The problem is not that the First Lady mentioned akara or kuli-kuli. The problem is that too many of us now dismiss honest work because it doesn’t fit our idea of success.
Across rural Nigeria, millions of people earn a living processing cassava into garri, milling grain, smoking fish, tapping palm wine, weaving baskets, making pottery, tailoring clothes, repairing motorcycles, roasting corn, selling vegetables or producing palm oil. These are not relics of the past. They are businesses that feed families and sustain local economies.
Not every Nigerian will become a software engineer or AI developer, nor should they. Strong economies are built by farmers, artisans, traders, manufacturers, professionals and innovators alike.

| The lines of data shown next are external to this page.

Relaxed surfaces of BaLaGaO4 (P212121)

Miller indices refer to the conventional cell with roughly a = 5.9 Å, b = 7.3 Å, c = 10.0 Å. A slab's termination, or an adsorbate's site, needn't be the most stable one. Unless it was free, the lattice is the bulk crystal's, which may come from another functional.

A (011) slab (8 Ba, 8 Ga, 8 La and 32 O atoms), relaxed in r2SCAN with the first 28 atoms held:
56
Lattice="5.9129 0 0 0 12.3686 0 0 0 27.517" pbc="T T F"
O 5.042 5.041 11.044
O 3.828 11.212 11.026
O 4.409 7.914 11.297
O 1.528 8.23 11.479
Ga 2.872 6.945 11.608
La 3.042 3.721 12.015
La 5.827 9.879 11.979
Ba 0.056 1.203 12.299
O 2.966 1.242 12.434
Ga 3.041 11.765 12.598
Ba 5.856 6.101 13.232
O 2.947 6.217 13.311
O 1.504 11.169 13.423
O 1.428 3.684 13.738
O 4.385 11.245 13.779
O 4.46 3.759 14.094
O 5.904 8.712 14.206
Ba 2.9 8.828 14.285
Ga 0.085 3.164 14.919
O 0.009 1.318 15.083
Ba 3.013 1.357 15.218
La 2.871 5.049 15.538
La 0.086 11.207 15.502
Ga 5.828 7.983 15.909
O 4.485 6.699 16.038
O 1.452 7.014 16.22
O 0.871 3.717 16.491
O 2.085 9.888 16.473
O 4.085 11.917 8.304
O 0.168 4.775 8.437
Ba 2.905 4.795 8.42
O 3.703 7.083 8.55
Ga 5.447 11.258 9.221
Ba 2.856 9.317 9.257
O 5.816 9.494 9.276
La 5.721 6.92 9.56
La 2.85 0.864 9.778
Ga 5.834 3.746 9.934
O 4.37 2.551 10.077
O 0.812 11.946 10.32
O 1.379 2.709 10.415
O 2.082 5.548 10.704
O 5.038 9.38 16.813
O 4.335 12.22 17.102
O 3.769 2.983 17.197
O 1.413 0.01 17.44
Ga 2.878 11.183 17.583
La 5.806 1.696 17.738
La 2.765 8.009 17.956
O 2.86 5.434 18.241
Ga 2.49 3.67 18.296
Ba 5.813 5.612 18.26
O 0.747 7.846 18.967
Ba 5.861 10.134 19.097
O 3.124 10.154 19.08
O 1.128 3.012 19.213

A (011) slab with F added as an adsorbate (8 Ba, 1 F, 8 Ga, 8 La and 32 O atoms, net moment 1 μB), relaxed in r2SCAN with the first 39 atoms held:
57
Lattice="5.9129 0 0 0 12.3686 0 0 0 27.517" pbc="T T F"
O 4.085 11.917 7.054
O 0.168 4.775 7.187
Ba 2.905 4.795 7.17
O 3.703 7.083 7.3
Ba 2.856 9.317 8.007
O 5.816 9.494 8.026
Ga 5.447 11.258 7.971
La 5.721 6.92 8.31
La 2.85 0.864 8.528
Ga 5.834 3.746 8.684
O 4.37 2.551 8.827
O 0.812 11.946 9.07
O 1.379 2.709 9.165
O 2.082 5.548 9.454
O 5.042 5.041 9.794
O 3.828 11.212 9.776
O 4.409 7.914 10.047
O 1.528 8.23 10.229
Ga 2.872 6.945 10.358
La 5.827 9.879 10.729
La 3.042 3.721 10.765
Ba 0.056 1.203 11.049
O 2.966 1.242 11.184
Ga 3.041 11.765 11.348
Ba 5.856 6.101 11.982
O 2.947 6.217 12.061
O 1.504 11.169 12.173
O 1.428 3.684 12.488
O 4.385 11.245 12.529
O 4.46 3.759 12.844
O 5.904 8.712 12.956
Ba 2.9 8.828 13.035
Ga 0.085 3.164 13.669
O 0.009 1.318 13.833
Ba 3.013 1.357 13.968
La 2.871 5.049 14.288
La 0.086 11.207 14.252
Ga 5.828 7.983 14.659
O 4.485 6.699 14.788
O 1.5 7.064 14.861
O 2.124 9.958 15.139
O 0.807 3.76 15.23
O 3.777 3.134 15.714
O 5.104 9.29 15.733
O 4.308 12.191 15.925
O 1.274 12.304 16.334
Ga 2.799 11.221 16.368
La 5.827 1.878 16.568
La 2.9 8.013 16.56
Ba 5.898 5.413 17.059
O 2.905 5.576 17.059
Ga 2.897 3.727 17.255
O 0.465 8.008 17.531
O 3.081 10.092 17.807
O 1.357 3.059 17.862
Ba 5.727 10.462 17.886
F 4.422 3.287 18.299

A (011) slab with F added as an adsorbate (8 Ba, 1 F, 8 Ga, 8 La and 32 O atoms, net moment 1 μB), relaxed in r2SCAN with the first 39 atoms held:
57
Lattice="5.9129 0 0 0 12.3686 0 0 0 27.517" pbc="T T F"
O 4.085 11.917 7.054
O 0.168 4.775 7.187
Ba 2.905 4.795 7.17
O 3.703 7.083 7.3
Ba 2.856 9.317 8.007
O 5.816 9.494 8.026
Ga 5.447 11.258 7.971
La 5.721 6.92 8.31
La 2.85 0.864 8.528
Ga 5.834 3.746 8.684
O 4.37 2.551 8.827
O 0.812 11.946 9.07
O 1.379 2.709 9.165
O 2.082 5.548 9.454
O 5.042 5.041 9.794
O 3.828 11.212 9.776
O 4.409 7.914 10.047
O 1.528 8.23 10.229
Ga 2.872 6.945 10.358
La 5.827 9.879 10.729
La 3.042 3.721 10.765
Ba 0.056 1.203 11.049
O 2.966 1.242 11.184
Ga 3.041 11.765 11.348
Ba 5.856 6.101 11.982
O 2.947 6.217 12.061
O 1.504 11.169 12.173
O 1.428 3.684 12.488
O 4.385 11.245 12.529
O 4.46 3.759 12.844
O 5.904 8.712 12.956
Ba 2.9 8.828 13.035
Ga 0.085 3.164 13.669
O 0.009 1.318 13.833
Ba 3.013 1.357 13.968
La 2.871 5.049 14.288
La 0.086 11.207 14.252
Ga 5.828 7.983 14.659
O 4.485 6.699 14.788
O 1.482 7.009 14.778
O 2.091 9.877 15.133
O 0.928 3.719 15.258
O 5.094 9.271 15.75
O 4.263 12.125 15.768
O 3.782 3.073 16.002
O 1.33 12.321 16.183
Ga 2.787 11.174 16.324
La 2.789 8.022 16.559
La 5.701 1.622 16.719
Ga 2.39 3.729 16.986
Ba 5.639 5.43 16.959
O 2.786 5.525 16.974
O 0.384 7.923 17.445
O 2.999 10.056 17.775
O 1.028 3.185 17.963
Ba 5.667 10.431 18.026
F 5.21 0.472 18.622

A (011) slab with F added as an adsorbate (8 Ba, 1 F, 8 Ga, 8 La and 32 O atoms, net moment 1 μB), relaxed in r2SCAN with the first 39 atoms held:
57
Lattice="5.9129 0 0 0 12.3686 0 0 0 27.517" pbc="T T F"
O 4.085 11.917 7.054
O 0.168 4.775 7.187
Ba 2.905 4.795 7.17
O 3.703 7.083 7.3
Ba 2.856 9.317 8.007
O 5.816 9.494 8.026
Ga 5.447 11.258 7.971
La 5.721 6.92 8.31
La 2.85 0.864 8.528
Ga 5.834 3.746 8.684
O 4.37 2.551 8.827
O 0.812 11.946 9.07
O 1.379 2.709 9.165
O 2.082 5.548 9.454
O 5.042 5.041 9.794
O 3.828 11.212 9.776
O 4.409 7.914 10.047
O 1.528 8.23 10.229
Ga 2.872 6.945 10.358
La 5.827 9.879 10.729
La 3.042 3.721 10.765
Ba 0.056 1.203 11.049
O 2.966 1.242 11.184
Ga 3.041 11.765 11.348
Ba 5.856 6.101 11.982
O 2.947 6.217 12.061
O 1.504 11.169 12.173
O 1.428 3.684 12.488
O 4.385 11.245 12.529
O 4.46 3.759 12.844
O 5.904 8.712 12.956
Ba 2.9 8.828 13.035
Ga 0.085 3.164 13.669
O 0.009 1.318 13.833
Ba 3.013 1.357 13.968
La 2.871 5.049 14.288
La 0.086 11.207 14.252
Ga 5.828 7.983 14.659
O 4.485 6.699 14.788
O 1.448 6.983 14.847
O 2.081 9.921 15.133
O 0.916 3.632 15.279
O 5.07 9.304 15.678
O 4.333 12.18 15.847
O 3.785 2.953 15.947
O 1.413 0.044 16.125
Ga 2.826 11.197 16.303
La 5.772 1.668 16.508
La 2.934 7.999 16.587
O 2.778 5.395 16.851
Ga 2.423 3.626 16.959
Ba 5.81 5.558 17.091
O 3.052 10.157 17.78
O 1.096 3.008 17.966
O 1.056 7.77 17.97
Ba 5.713 10.017 18.004
F 4.628 7.608 18.208

A (011) slab (8 Ba, 8 Ga, 8 La and 32 O atoms), relaxed in r2SCAN with the first 39 atoms held:
56
Lattice="5.9129 0 0 0 12.3686 0 0 0 27.517" pbc="T T F"
O 4.085 11.917 7.054
O 0.168 4.775 7.187
Ba 2.905 4.795 7.17
O 3.703 7.083 7.3
Ba 2.856 9.317 8.007
O 5.816 9.494 8.026
Ga 5.447 11.258 7.971
La 5.721 6.92 8.31
La 2.85 0.864 8.528
Ga 5.834 3.746 8.684
O 4.37 2.551 8.827
O 0.812 11.946 9.07
O 1.379 2.709 9.165
O 2.082 5.548 9.454
O 5.042 5.041 9.794
O 3.828 11.212 9.776
O 4.409 7.914 10.047
O 1.528 8.23 10.229
Ga 2.872 6.945 10.358
La 5.827 9.879 10.729
La 3.042 3.721 10.765
Ba 0.056 1.203 11.049
O 2.966 1.242 11.184
Ga 3.041 11.765 11.348
Ba 5.856 6.101 11.982
O 2.947 6.217 12.061
O 1.504 11.169 12.173
O 1.428 3.684 12.488
O 4.385 11.245 12.529
O 4.46 3.759 12.844
O 5.904 8.712 12.956
Ba 2.9 8.828 13.035
Ga 0.085 3.164 13.669
O 0.009 1.318 13.833
Ba 3.013 1.357 13.968
La 2.871 5.049 14.288
La 0.086 11.207 14.252
Ga 5.828 7.983 14.659
O 4.485 6.699 14.788
O 1.451 6.95 14.775
O 2.007 9.881 15.191
O 0.929 3.627 15.283
O 4.977 9.374 15.526
O 4.301 12.193 15.863
O 3.793 2.983 15.964
O 1.383 12.337 16.228
Ga 2.848 11.142 16.321
La 5.784 1.66 16.515
La 2.738 7.959 16.621
O 2.804 5.42 16.948
Ga 2.435 3.642 16.991
Ba 5.758 5.542 16.985
O 0.683 7.798 17.563
O 3.09 10.073 17.793
Ba 5.824 10.095 17.801
O 1.112 2.988 17.975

Government’s responsibility is not to choose which occupations deserve respect. It is to ensure that every entrepreneur—from the akara seller to the factory owner—has access to finance, infrastructure, training and markets.
Economic development is not about replacing traditional livelihoods. It is about helping people grow them.
Today’s roadside food seller can become tomorrow’s restaurant owner. Today’s cassava processor can become tomorrow’s exporter.
Perhaps the real question is not whether leaders talk about akara. It is whether we have become too disconnected from the realities of how millions of Nigerians actually make a living.